The Traffic Light Monitoring Center and the SIMO system, part of the "Cancún Fluye" strategy, adjust signal timing based on real traffic, starting downtown.

Cancun traffic light monitoring center with real-time traffic screens

The Benito Juárez municipal government unveiled its Traffic Light Monitoring Center and the Mobility Information System (SIMO) on July 17. The tools already track 117 of Cancun's 178 signalized intersections in real time as part of the "Cancún Fluye" (Cancun Flows) strategy.

The announcement was led by Landy Guadalupe Canché Pantoja, acting head of the municipal government, and Héctor Sánchez Tirado, head of the urban planning institute (IMPLAN). According to city hall, the traffic light network is distributed across six zones, and coordination work began in the downtown area.

What changes for drivers?

With traffic lights connected in a network, the city can see how vehicles behave at each intersection, adjust green and red light timing to match demand, and prioritize the most congested crossings. In practice, that means signals along a corridor can be synchronized during rush hour so traffic flows more continuously, instead of running on fixed timers that treat 6 a.m. and 2 p.m. the same.

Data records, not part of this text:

Relaxed structures: amorphous Hf39Al32Zr29 oxide

A learned potential made each cell by melting and quenching, and DFT then relaxed it at 0 K.

A cell of the glass, with its volume free (Al12Hf14O66Zr10), relaxed in r2SCAN+rVV10:
102
Lattice="10.7491 0 0 0 10.7491 0 0 0 10.7491" pbc="T T T"
Hf 4.945 7.489 0.109
O 4.613 9.433 0.13
O 6.941 7.861 0.417
Zr 7.87 5.919 0.552
O 3.012 6.554 0.593
O 9.507 7.597 0.552
O 0.665 9.886 0.641
Hf 0.405 6.374 0.8
Hf 5.084 0.369 0.892
O 3.002 0.949 1.014
O 0.954 2.645 1.021
Zr 5.326 3.998 1.065
O 7.341 3.998 1.115
O 9.729 4.956 1.15
Zr 8.171 9.115 1.504
O 9.278 2.444 1.647
O 6.858 0.14 1.729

"SIMO is a tool that provides reliable information on traffic behavior," city hall said when presenting the system.

What's still missing

Current coverage leaves out 61 signalized intersections not yet integrated into the monitoring network. The city did not give a timeline for connecting them, so benefits will be felt first downtown and along corridors already in the network.

Why it matters in Cancun

The city funnels resident traffic, tourist transportation and cargo through a handful of main avenues, so bottlenecks at key intersections ripple across the whole grid. Centralized signal management is the same principle other cities use to create "green waves" on saturated corridors: it doesn't eliminate traffic, but it cuts unnecessary stops and dead time at red lights when no one is crossing.

If you drive or ride public transit daily, no action is needed on your part — adjustments happen from the monitoring center. Just note that while timing is being calibrated, some intersections may behave differently than you're used to.